Why does Elon Musk believe 'batteries aren't expensive, but are held hostage by the pricing model'?

博 周
博 周
Entrepreneur, leveraging first principles for innovation.

The core of this idea is what he often talks about: "First Principles thinking." Let's not overcomplicate it; simply put, it's about "getting to the root cause and meticulously calculating the costs."

Imagine you want to bake a cake yourself. How would you calculate the cost? You might go to the supermarket to check the price of flour per pound, eggs per piece, and sugar and butter per pack. Adding up the costs of these core ingredients, the material cost for one cake might only be a dozen yuan. This is the "First Principles" cost.

But if you buy one from a bakery, it sells for over a hundred yuan. Why? Because the price includes rent, baker's wages, utilities, brand premium, marketing expenses, and the owner's profit. This price of over a hundred yuan is a price dictated by the "pricing model." It's not determined by "how much does it cost to make a cake at minimum," but rather by "my location, my brand, and how much the bakery next door is selling it for."

Elon Musk applies this "meticulous accounting" approach to batteries.

He didn't look at how much other companies were selling batteries for, but instead asked a fundamental question: "What are the most basic raw materials that constitute a battery?"

The answer is: lithium, nickel, cobalt, manganese, aluminum, graphite, steel... and so on.

Then, he had his team check the market prices of these metal raw materials at the London Metal Exchange, just like we check the prices of flour and eggs at the supermarket. They did the math and found that if all the metal raw materials needed to manufacture a battery pack were purchased and piled together, the total cost was surprisingly low.

So why are batteries sold to consumers so expensive in the end?

This is where the "pricing model" comes into play:

  1. The Multi-layered, Value-Added Supply Chain: A battery isn't produced by a single factory. Mining companies sell to smelters, smelters sell to cathode/anode material manufacturers, material manufacturers sell to cell manufacturers (like CATL, LG), and cell manufacturers then sell to car companies. Every link in this chain needs to make a profit, adding a layer of margin. It's like a cake: from the farmer growing wheat, to the flour mill grinding it, then to wholesalers, and finally to the bakery, each layer takes a cut, and the price naturally goes up.

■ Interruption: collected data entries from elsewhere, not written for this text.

Relaxed structures: Sr(001) on V2C(110) (ζ-Fe2N structure)

The metal film is strained to fit the substrate, and the learned potential PET-MAD placed it. DFT then relaxed the substrate's upper half and the film's two nearest planes, with the rest of the film rigid.

The interface (36 C, 24 Sr and 72 V atoms), relaxed in r2SCAN+rVV10:
132
Lattice="-7.2856 4.994 0 -7.2856 -9.988 0 0 0 32.037" pbc="T T F"
V -14.273 -4.635 5.5
V -6.988 -4.635 5.5
V -10.632 -2.856 5.5
V -3.346 -2.856 5.5
V -6.988 0.359 5.5
V -3.346 2.138 5.5
C -6.268 -6.311 5.989
C -9.911 -6.175 5.989
C -6.268 -1.317 5.989
C -9.911 -1.181 5.989
C -2.626 -1.181 5.989
C -6.268 3.677 5.989
V -8.106 -7.029 6.362
V -11.749 -5.457 6.363
V -4.463 -5.456 6.363
V -8.106 -2.035 6.362
V -4.463 -0.462 6.363
V -8.106 2.959 6.362
C -7.427 -8.739 7.144
V -9.254 -4.608 7.074
C -11.069 -3.746 7.144
C -7.427 -3.745 7.144
C -3.784 -3.746 7.144
V -12.897 -2.884 7.074
V -5.611 -2.884 7.074
V -9.254 0.386 7.074
V -1.968 0.386 7.074
C -7.427 1.249 7.144
C -3.784 1.248 7.144
V -5.611 2.11 7.074
V -10.301 -7.07 7.968
V -13.944 -5.416 7.967
V -6.658 -5.416 7.967
V -10.301 -2.076 7.968
V -3.015 -2.076 7.968
V -6.658 -0.422 7.967
V -7.798 -7.873 8.883
V -11.441 -4.612 8.883
V -4.155 -4.612 8.883
V -7.798 -2.879 8.883
V -4.155 0.382 8.883
V -7.798 2.115 8.883
V -5.213 -7.112 9.702
V -8.856 -5.373 9.702
V -5.213 -2.118 9.702
V -8.856 -0.379 9.702
V -1.571 -0.379 9.702
V -5.213 2.876 9.702
C -10.691 -6.242 9.756
C -7.049 -6.242 9.756
C -10.691 -1.248 9.756
C -7.049 -1.248 9.756
C -3.406 -1.248 9.756
C -7.048 3.746 9.756
C -8.188 -8.749 10.652
V -10.017 -7.869 10.694
V -13.657 -4.617 10.694
V -6.373 -4.617 10.697
C -8.187 -3.754 10.656
C -11.83 -3.736 10.651
C -4.549 -3.729 10.659
V -10.014 -2.872 10.694
V -2.732 -2.868 10.702
V -6.376 0.375 10.701
C -8.192 1.237 10.659
C -4.547 1.257 10.657
V -7.429 -7.115 11.526
V -11.072 -5.369 11.524
V -7.436 -2.115 11.536
V -11.073 -0.37 11.521
V -3.794 -0.378 11.537
V -7.433 2.874 11.526
V -8.625 -4.582 12.432
V -12.266 -2.891 12.419
V -4.991 -2.898 12.439
V -8.631 0.424 12.443
V -1.35 0.406 12.421
V -4.99 2.089 12.432
C -11.483 -6.248 13.249
C -11.48 -1.235 13.248
V -9.649 -7.129 13.323
C -7.838 -6.24 13.255
V -13.295 -5.35 13.318
V -6.01 -5.355 13.324
V -9.653 -2.13 13.328
V -2.379 -2.114 13.338
C -7.848 -1.234 13.273
C -4.208 -1.245 13.283
V -6.02 -0.361 13.347
C -7.842 3.751 13.25
V -7.171 -7.881 14.181
V -10.819 -4.615 14.186
V -3.558 -4.57 14.167
V -7.19 -2.891 14.188
V -3.551 0.406 14.206
V -7.204 2.103 14.183
C -9.004 -8.716 14.346
C -12.637 -3.761 14.343
C -5.387 -3.773 14.383
C -9.015 -3.716 14.38
C -5.384 1.234 14.373
C -9.033 1.294 14.389
V -8.298 -5.388 14.92
V -11.878 -2.115 14.912
V -4.734 -2.081 14.95
V -8.37 -0.399 14.938
V -1.007 -0.39 14.915
V -4.69 2.916 14.918
Sr -9.38 -7.74 16.812
Sr -13.025 -4.666 16.828
Sr -5.642 -4.883 16.888
Sr -2.199 -2.631 16.884
Sr -5.846 0.387 16.915
Sr -9.258 -2.871 16.963
Sr -5.75 -2.444 20.201
Sr -8.259 -5.743 20.317
Sr -9.384 0.002 20.276
Sr -6.868 3.286 20.306
Sr -11.9 -3.17 20.426
Sr -3.22 0.711 20.401
Sr -7.567 -8.711 23.407
Sr -11.21 -6.214 23.407
Sr -5.138 -5.382 23.407
Sr -8.781 -2.885 23.407
Sr -2.71 -2.053 23.407
Sr -6.353 0.444 23.407
Sr -8.174 -5.798 26.44
Sr -11.817 -3.301 26.44
Sr -5.746 -2.469 26.44
Sr -9.388 0.028 26.44
Sr -3.317 0.86 26.44
Sr -6.96 3.357 26.44

The strained film alone (24 Sr atoms), relaxed in r2SCAN+rVV10:
24
Lattice="-7.2856 4.994 0 -7.2856 -9.988 0 0 0 32.037" pbc="T T F"
Sr -9.379 -7.509 16.871
Sr -12.993 -4.955 16.874
Sr -5.29 -5.495 17.327
Sr -8.943 -3.032 17.318
Sr -2.544 -1.932 17.331
Sr -6.18 0.586 17.317
Sr -5.758 -2.472 20.285
Sr -9.378 0.03 20.284
Sr -8.162 -5.817 20.421
Sr -11.789 -3.304 20.433
Sr -3.34 0.862 20.429
Sr -6.973 3.376 20.424
Sr -7.567 -8.711 23.407
Sr -11.21 -6.214 23.407
Sr -5.138 -5.382 23.407
Sr -8.781 -2.885 23.407
Sr -2.71 -2.053 23.407
Sr -6.353 0.444 23.407
Sr -8.174 -5.798 26.44
Sr -11.817 -3.301 26.44
Sr -5.746 -2.469 26.44
Sr -9.388 0.028 26.44
Sr -3.317 0.86 26.44
Sr -6.96 3.357 26.44

The substrate's slab alone (36 C and 72 V atoms), relaxed in r2SCAN+rVV10:
108
Lattice="-7.2856 4.994 0 -7.2856 -9.988 0 0 0 32.037" pbc="T T F"
V -14.273 -4.635 5.5
V -6.988 -4.635 5.5
V -10.632 -2.856 5.5
V -3.346 -2.856 5.5
V -6.988 0.359 5.5
V -3.346 2.138 5.5
C -6.268 -6.311 5.989
C -9.911 -6.175 5.989
C -6.268 -1.317 5.989
C -9.911 -1.181 5.989
C -2.626 -1.181 5.989
C -6.268 3.677 5.989
V -8.106 -7.029 6.362
V -11.749 -5.457 6.363
V -4.463 -5.456 6.363
V -8.106 -2.035 6.362
V -4.463 -0.462 6.363
V -8.106 2.959 6.362
C -7.427 -8.739 7.144
V -9.254 -4.608 7.074
C -11.069 -3.746 7.144
C -7.427 -3.745 7.144
C -3.784 -3.746 7.144
V -12.897 -2.884 7.074
V -5.611 -2.884 7.074
V -9.254 0.386 7.074
V -1.968 0.386 7.074
C -7.427 1.249 7.144
C -3.784 1.248 7.144
V -5.611 2.11 7.074
V -10.301 -7.07 7.968
V -13.944 -5.416 7.967
V -6.658 -5.416 7.967
V -10.301 -2.076 7.968
V -3.015 -2.076 7.968
V -6.658 -0.422 7.967
V -7.798 -7.873 8.883
V -11.441 -4.612 8.883
V -4.155 -4.612 8.883
V -7.798 -2.879 8.883
V -4.155 0.382 8.883
V -7.798 2.115 8.883
V -5.213 -7.112 9.702
V -8.856 -5.373 9.702
V -5.213 -2.118 9.702
V -8.856 -0.379 9.702
V -1.571 -0.379 9.702
V -5.213 2.876 9.702
C -10.691 -6.242 9.756
C -7.049 -6.242 9.756
C -10.691 -1.248 9.756
C -7.049 -1.248 9.756
C -3.406 -1.248 9.756
C -7.048 3.746 9.756
C -8.194 -8.751 10.649
C -8.194 -3.757 10.649
C -11.836 -3.735 10.649
C -4.551 -3.735 10.649
C -8.194 1.237 10.649
C -4.551 1.259 10.649
V -10.016 -7.867 10.708
V -13.659 -4.618 10.709
V -6.374 -4.618 10.709
V -10.016 -2.873 10.708
V -2.731 -2.873 10.708
V -6.373 0.376 10.709
V -7.437 -7.114 11.519
V -11.079 -5.371 11.519
V -7.437 -2.12 11.519
V -11.079 -0.377 11.519
V -3.793 -0.377 11.519
V -7.437 2.874 11.519
V -8.578 -4.577 12.439
V -12.219 -2.915 12.439
V -4.933 -2.915 12.439
V -8.578 0.417 12.439
V -1.292 0.417 12.439
V -4.933 2.079 12.439
V -9.626 -7.105 13.333
C -11.451 -6.239 13.259
C -7.809 -6.246 13.259
V -13.268 -5.382 13.33
V -5.983 -5.382 13.33
V -9.626 -2.111 13.333
V -2.34 -2.111 13.333
C -7.809 -1.252 13.259
C -11.451 -1.245 13.259
C -4.166 -1.245 13.259
V -5.983 -0.388 13.33
C -7.809 3.742 13.259
V -7.123 -7.956 14.037
V -10.766 -4.532 14.04
V -3.48 -4.532 14.04
V -7.123 -2.962 14.037
V -3.48 0.462 14.04
V -7.123 2.032 14.037
C -8.961 -8.673 14.416
C -12.604 -3.815 14.416
C -5.318 -3.815 14.416
C -8.961 -3.679 14.416
C -5.318 1.179 14.416
C -8.961 1.315 14.416
V -8.24 -5.354 14.904
V -11.883 -2.14 14.903
V -4.597 -2.14 14.903
V -8.24 -0.36 14.904
V -0.954 -0.36 14.904
V -4.597 2.854 14.903

The strained film alone (24 Sr atoms), relaxed in r2SCAN+rVV10:
24
Lattice="-7.2856 4.994 0 -7.2856 -9.988 0 0 0 32.037" pbc="T T F"
Sr -5.893 -7.134 17.177
Sr -9.536 -4.637 17.177
Sr -3.464 -3.805 17.177
Sr -7.107 -1.308 17.177
Sr -1.036 -0.475 17.177
Sr -4.679 2.022 17.177
Sr -8.923 -7.551 20.189
Sr -12.565 -5.054 20.189
Sr -6.494 -4.222 20.189
Sr -10.137 -1.725 20.189
Sr -4.065 -0.892 20.189
Sr -7.708 1.605 20.189
Sr -5.897 -7.136 23.261
Sr -9.539 -4.639 23.261
Sr -3.468 -3.807 23.261
Sr -7.111 -1.31 23.261
Sr -1.04 -0.477 23.261
Sr -4.682 2.02 23.261
Sr -8.932 -7.552 26.294
Sr -12.575 -5.055 26.294
Sr -6.504 -4.223 26.294
Sr -10.147 -1.726 26.294
Sr -4.075 -0.893 26.294
Sr -7.718 1.604 26.294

  2. Pricing Based on "Value" Rather Than "Cost": In the early days of electric vehicles, battery manufacturers' pricing logic wasn't "my cost is 100, add 20 profit, sell for 120." Instead, it was "How much fuel money can you save by using my battery? Your car, because it uses my high-performance battery, can be sold for more than competitors'. Alright, I'll take a portion of that 'value'." They priced based on gasoline prices and competitors' prices, not on their own raw material costs. This led to artificially inflated prices.

So Elon Musk believes that the "physical cost" of batteries itself isn't that expensive; it's the industry's outdated, inefficient supply chain and pricing models that make it so expensive.

His solution is also straightforward: since intermediaries are adding layers of cost, he decided to do it all himself or shorten the supply chain as much as possible. This is the fundamental reason he built "Gigafactories" — to bring in raw materials and complete most of the processes, from material refining to the final battery pack, directly in one factory, cutting out all unnecessary intermediaries and profits.

In summary: Musk believes that the true cost of a battery should be infinitely close to "a pile of raw materials + the most efficient processing fees," whereas the market price at the time was "a pile of raw materials + profits from N intermediaries + brand premium + value-based pricing referencing oil prices." What he aims to do is eliminate those inflated components and bring the price back to its "true cost."